Compactifications of rational maps, and the implicit equations of their images

TL;DR

This paper explores various compactifications of rational maps to describe their images via matrix equations, providing new conditions for such representations without extra hypersurfaces, generalizing previous results.

Contribution

It introduces novel compactifications for rational maps and establishes conditions for matrix representations of their images without additional hypersurfaces.

Findings

Matrix of linear syzygies represents the image closure.

Compactification of the domain as a projective arithmetically Cohen-Macaulay scheme.

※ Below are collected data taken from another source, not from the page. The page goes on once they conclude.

DFT results

[TPSSh] delafossite ScCuO2 (R-3m): theoretical band gap E_g = 3.1 eV; vs experiment: optical gap 3.88 eV (3-layer polytype, powder, UV-vis absorption spectra)
[rev-vdW-DF2] BaAg2Ge2 (I4/mmm, No. 139): average volume per atom = 24 Å^3/atom; vs experiment: volume 22.42 Å³/atom (diffraction)
[SCAN+rVV10] Sn3CSi (R3m) (remark: doubtful: it includes the strain energy of another functional's geometry): formation energy per atom = 0.6 eV per atom
[DFT (PBEsol)] GaAlN2 (Cm, No. 8), under uniaxial strain of +0.75% in the [100] direction (remark: without LO-TO splitting): highest Γ-point phonon frequency = 698 cm⁻¹
[DFT (PBEsol)] BaGa2Ge2 (I4/mmm, No. 139): electron-phonon resistivity at 300 K = 44 uOhm cm
[HSE06 hybrid DFT] VPd (Pmma), +0.75% uniaxial strain along [100]: softest optical mode frequency at q = 0 (negative if unstable) = -214.7 cm⁻¹
[PBE0] Ga2Al2P3As (R3m, No. 160): theoretical band gap E_g = 2.8 eV
[SevenNet-0 (machine-learned potential)] AuInPd (F-43m, No. 216): average volume per atom = 22 Å^3/atom
[SOGGA] MgScAu2 (P4/mmm): polycrystalline longitudinal sound velocity = 3.748 km s⁻¹, transverse sound velocity v_t of the polycrystalline aggregate = 1.865 km s⁻¹, Debye temperature from elastic constants = 237.6 K
[DFT (PBEsol)] Co2NiGe2 (R3m, No. 160), 4 GPa: softest optical mode frequency at q = 0 (negative if unstable) = 141.4 cm⁻¹
[rigid-ion Morse (force field)] BaMgO2 (P4/nmm, No. 129) (remark: without LO-TO splitting): highest Γ-point phonon frequency = 614 cm⁻¹
[LC-ωPBE] BaCaOSe (P6_3mc, No. 186), in the BaCaOS lattice: theoretical band gap E_g = 8.9 eV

Q: What does DFT (LDA) give for half-Heusler ScNiBi (-2.4% biaxial strain in the (001) plane)?
A: The calculated E_g (direct) is 1.142 eV.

{"compound": "amorphous InGaZnO4 (a-InGaZnO4)", "system": "O atom (bonded to 2 Ga and 1 Zn at 1.83 to 2.15 Å), quenched, defect-free, sample ID 2", "method": "r2SCAN with semicore states", "remark": "such values missed their lab check; a learned potential made the glass; the sign means little, as η is near 1", "electric quadrupole coupling constant C_Q of the O-17 nucleus [MHz]": 4.18}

r2SCAN predicts that Cs₂KRhF₆ [Fm3̄m] has an electron density of states mass of 7.1 m_e, an effective density of conduction states at 300 K of 4.8e+20 per cm³, a distance to the next conduction band of 0.05 eV, a hole mass of 38 m_e, a hole density of states mass of 50 m_e and an effective density of valence states at 300 K of 8.9e+21 per cm³. r2SCAN predicts that LiTlNpS₃ [Cmcm] has an electron density of states mass of 4.2 m_e, an effective density of conduction states at 300 K of 2.1e+20 per cm³, a distance to the next conduction band of its spin of 0.09 eV, a hole mass of 2.5 m_e, a hole density of states mass of 2.6 m_e and an effective density of valence states at 300 K of 1e+20 per cm³. r2SCAN predicts that SrReO₄F [C2/m] has an electron density of states mass of 2.6 m_e, an effective density of conduction states at 300 K of 1.1e+20 per cm³, a distance to the next conduction band of 0.10 eV, a hole density of states mass of 26 m_e, an effective density of valence states at 300 K of 3.3e+21 per cm³ and a distance to the next valence band of 0.09 eV. r2SCAN+U+rVV10 predicts that NaTlCoCl4 [P21/m] has an electron density of states mass of 14 m_e, an effective density of conduction states at 300 K of 1.3e+21 per cm³, a distance to the next conduction band of its spin of 0.00 eV, a hole mass of 2.9 m_e, a hole density of states mass of 4.2 m_e and an effective density of valence states at 300 K of 2.1e+20 per cm³. r2SCAN gives KNaCrO₄ [P3m1] an electron density of states mass of 18 m_e, an effective density of conduction states at 300 K of 1.9e+21 per cm³, a distance to the next conduction band of 0.00 eV, a hole mass of 5.6 m_e, a hole density of states mass of 11 m_e and an effective density of valence states at 300 K of 9.5e+20 per cm³. r2SCAN+U predicts that BaCaMoF7 [P21/c] has an electron density of states mass of 16 m_e, an effective density of conduction states at 300 K of 1.6e+21 per cm³, a distance to the next conduction band of its spin of 0.00 eV, a distance to the conduction bottom of the other spin of 0.00 eV, a hole density of states mass of 21 m_e and an effective density of valence states at 300 K of 2.5e+21 per cm³. r2SCAN predicts that MgBeB₁₄ [Imma] has an electron density of states mass of 1.4 m_e, an effective density of conduction states at 300 K of 4e+19 per cm³, a distance to the next conduction band of 1.32 eV, a hole mass of 0.84 m_e, a hole density of states mass of 2.1 m_e and an effective density of valence states at 300 K of 7.6e+19 per cm³. r2SCAN+rVV10 predicts that Ba₄O₃ [P4̄3m] has an electron density of states mass of 2.2 m_e, an effective density of conduction states at 300 K of 8e+19 per cm³, a distance to the next conduction band of 0.62 eV, a hole mass of 0.54 m_e, a hole density of states mass of 1.5 m_e and an effective density of valence states at 300 K of 4.4e+19 per cm³. r2SCAN predicts that RbHgScF6 [P312] has an electron density of states mass of 0.97 m_e, an effective density of conduction states at 300 K of 2.4e+19 per cm³, a distance to the next conduction band of 2.84 eV, a hole mass of 15 m_e, a hole density of states mass of 18 m_e and an effective density of valence states at 300 K of 1.8e+21 per cm³. r2SCAN+rVV10 gives C₁₅H₉F₃O₂ [P2₁] an electron density of states mass of 18 m_e, an effective density of conduction states at 300 K of 1.9e+21 per cm³, a distance to the next conduction band of 0.00 eV, a hole mass of 18 m_e, a hole density of states mass of 16 m_e and an effective density of valence states at 300 K of 1.5e+21 per cm³. r2SCAN+rVV10 predicts that C₁₂H₉CdN₃O₄ [P1̄] has an electron density of states mass of 6.4 m_e, an effective density of conduction states at 300 K of 4e+20 per cm³, a distance to the next conduction band of 0.10 eV, a hole mass of 18 m_e, a hole density of states mass of 13 m_e and an effective density of valence states at 300 K of 1.1e+21 per cm³. r2SCAN predicts that Li5AgCl6 [C2/m] has an electron density of states mass of 0.59 m_e, an effective density of conduction states at 300 K of 1.1e+19 per cm³, a distance to the next conduction band of 1.47 eV, a hole mass of 1.7 m_e, a hole density of states mass of 2.3 m_e and an effective density of valence states at 300 K of 9e+19 per cm³. r2SCAN+U predicts that Mn₃Al₄Cr₂O₁₂ [C2/m] has an electron density of states mass of 2.7 m_e, an effective density of conduction states at 300 K of 1.1e+20 per cm³, a distance to the next conduction band of its spin of 0.01 eV, a hole mass of 22 m_e, a hole density of states mass of 15 m_e and an effective density of valence states at 300 K of 1.5e+21 per cm³. r2SCAN predicts that Li₂SrSe₂ [P3̄m1] has an electron density of states mass of 2.7 m_e, an effective density of conduction states at 300 K of 1.1e+20 per cm³, a distance to the next conduction band of 1.18 eV, a hole mass of 0.93 m_e, a hole density of states mass of 1.8 m_e and an effective density of valence states at 300 K of 5.8e+19 per cm³. r2SCAN+rVV10 gives SiH₃I [P2₁/c] an electron density of states mass of 1.5 m_e, an effective density of conduction states at 300 K of 4.5e+19 per cm³, a distance to the next conduction band of 0.00 eV, a hole mass of 5.5 m_e, a hole density of states mass of 13 m_e and an effective density of valence states at 300 K of 1.2e+21 per cm³. r2SCAN gives silver(I) sulfide (Ag₂S) [Cmcm] an electron density of states mass of 0.52 m_e, an effective density of conduction states at 300 K of 9.3e+18 per cm³, a distance to the next conduction band of 0.12 eV, a hole mass of 0.62 m_e, a hole density of states mass of 3.2 m_e and an effective density of valence states at 300 K of 1.4e+20 per cm³. Measurements on Ag2S (α, acanthite, P21/c) find a hole mass of 1.096 m_e (polycrystal). r2SCAN gives ordered Mg₀.₂₅Cd₀.₅Zn₀.₂₅O [Imma] an electron density of states mass of 0.21 m_e, an effective density of conduction states at 300 K of 2.4e+18 per cm³, a distance to the next conduction band of 3.61 eV, a hole mass of 0.98 m_e, a hole density of states mass of 2.8 m_e and an effective density of valence states at 300 K of 1.2e+20 per cm³. r2SCAN+rVV10 predicts that Cs₂AgBi [Cmcm] has an electron density of states mass of 0.25 m_e, an effective density of conduction states at 300 K of 3.1e+18 per cm³, a distance to the next conduction band of 0.15 eV, a hole mass of 2.7 m_e, a hole density of states mass of 4.1 m_e and an effective density of valence states at 300 K of 2.1e+20 per cm³. r2SCAN+rVV10 predicts that CuGaIBr₃ [P1] has an electron density of states mass of 0.46 m_e, an effective density of conduction states at 300 K of 7.7e+18 per cm³, a distance to the next conduction band of 1.77 eV, a hole mass of 3.8 m_e, a hole density of states mass of 4.8 m_e and an effective density of valence states at 300 K of 2.7e+20 per cm³. r2SCAN+rVV10 gives CsErS₂ [P6₃/mmc] an electron density of states mass of 1.1 m_e, an effective density of conduction states at 300 K of 3e+19 per cm³, a distance to the next conduction band of 0.36 eV, a hole mass of 1.2 m_e, a hole density of states mass of 3.6 m_e and an effective density of valence states at 300 K of 1.7e+20 per cm³. r2SCAN predicts that lead orthophosphate (Pb₃(PO₄)₂) [C2/c] has an electron density of states mass of 0.76 m_e, an effective density of conduction states at 300 K of 1.6e+19 per cm³, a distance to the next conduction band of 0.40 eV, a hole mass of 1.7 m_e, a hole density of states mass of 2.5 m_e and an effective density of valence states at 300 K of 1e+20 per cm³. r2SCAN+rVV10 predicts that C8H4Cu3IN8 [C2/m] has an electron density of states mass of 7.2 m_e, an effective density of conduction states at 300 K of 4.9e+20 per cm³, a distance to the next conduction band of 0.03 eV, a hole mass of 3.1 m_e, a hole density of states mass of 4.3 m_e and an effective density of valence states at 300 K of 2.2e+20 per cm³. r2SCAN predicts that Li2PuF6 [P-31m] has an electron density of states mass of 19 m_e, an effective density of conduction states at 300 K of 2e+21 per cm³, a distance to the next conduction band of its spin of 0.57 eV, a distance to the conduction bottom of the other spin of 0.95 eV, a hole mass of 17 m_e and a hole density of states mass of 9.6 m_e. r2SCAN+U+rVV10 predicts that KZnVCl₆ [C2/c] has an electron density of states mass of 12 m_e, an effective density of conduction states at 300 K of 1e+21 per cm³, a distance to the next conduction band of its spin of 0.00 eV, a hole mass of 15 m_e, a hole density of states mass of 11 m_e and an effective density of valence states at 300 K of 9.5e+20 per cm³.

Calculated properties

| Formula | System | Theory | Remark | Result |
|---|---|---|---|---|
| Al(CH3CH(CH2)CH3)(hfac) adsorbed on Al-terminated θ-CuAl2(001) | hfac: hexafluoroacetylacetonate | rev-vdW-DF2 | - | nearest-neighbor distance from adsorbate Al to surface Al 2.67 angstrom; minimum bond length from adsorbed-species oxygen to surface aluminum 1.90 angstrom; minimum bond length from adsorbed-species carbon to surface aluminum 2.23 angstrom; Al-C bond length of the adsorbed species 1.97 angstrom; longest C-C bond length in the adsorbate 1.54 angstrom; longest Al–O bond in the adsorbed species 1.89 angstrom |
| AlH(CH3)I/γ-TiAl(110) (Al-terminated) | - | rev-vdW-DF2 | some starts fell apart, so it may be short-lived | nearest-neighbor distance from adsorbate Al to surface Al 2.66 angstrom; minimum bond length from adsorbed-species aluminum to surface titanium 2.79 angstrom; minimum bond length from adsorbed-species hydrogen to surface aluminum 1.74 angstrom; minimum bond length from adsorbed-species iodine to surface aluminum 2.77 angstrom; Al-C bond length of the adsorbed species 1.98 angstrom; C-H bond length of the adsorbed species 1.10 angstrom |
| AlH2 adsorbed on Al-terminated RuAl(100) | - | rev-vdW-DF2 | - | nearest-neighbor distance from adsorbate Al to surface Al 2.73 angstrom; minimum bond length from adsorbed-species aluminum to surface ruthenium 3.01 angstrom; minimum bond length from adsorbed-species hydrogen to surface aluminum 1.77 angstrom; Al-H bond length of the adsorbed species 1.76 angstrom |
| Al[N(CH3)2]3Br adsorbate on the Al-terminated Al3Ta(110) slab | - | rev-vdW-DF2 | - | nearest-neighbor distance from adsorbate Al to surface Al 3.06 angstrom; minimum bond length from adsorbed-species nitrogen to surface aluminum 2.04 angstrom; Al-Br bond length of the adsorbed species 2.39 angstrom; longest Al–N bond in the adsorbed species 2.06 angstrom; longest C–N bond in the adsorbed species 1.50 angstrom |
| AlCl adsorbed on Al3Sc(111) exposing both Al and Sc atoms | - | rev-vdW-DF2 | - | nearest-neighbor distance from adsorbate Al to surface Al 2.60 angstrom; Al-Cl bond length of the adsorbed species 2.13 angstrom |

Conditions for matrix representations depend on the base locus of the map.

Abstract

In this paper we give different compactifications for the domain and the codomain of an affine rational map $f$ which parametrizes a hypersurface. We show that the closure of the image of this map (with possibly some other extra hypersurfaces) can be represented by a matrix of linear syzygies. We compactify $\Bbb {A}^{n-1}$ into an $(n-1)$-dimensional projective arithmetically Cohen-Macaulay subscheme of some $\Bbb {P}^N$. One particular interesting compactification of $\Bbb {A}^{n-1}$ is the toric variety associated to the Newton polytope of the polynomials defining $f$. We consider two different compactifications for the codomain of $f$: $\Bbb {P}^n$ and $(\Bbb {P}^1)^n$. In both cases we give sufficient conditions, in terms of the nature of the base locus of the map, for getting a matrix representation of its closed image, without involving extra hypersurfaces. This constitutes a direct generalization of the corresponding results established in [BuseJouanolou03], [BuseChardinJouanolou06], [BuseDohm07], [BotbolDickensteinDohm09] and [Botbol09].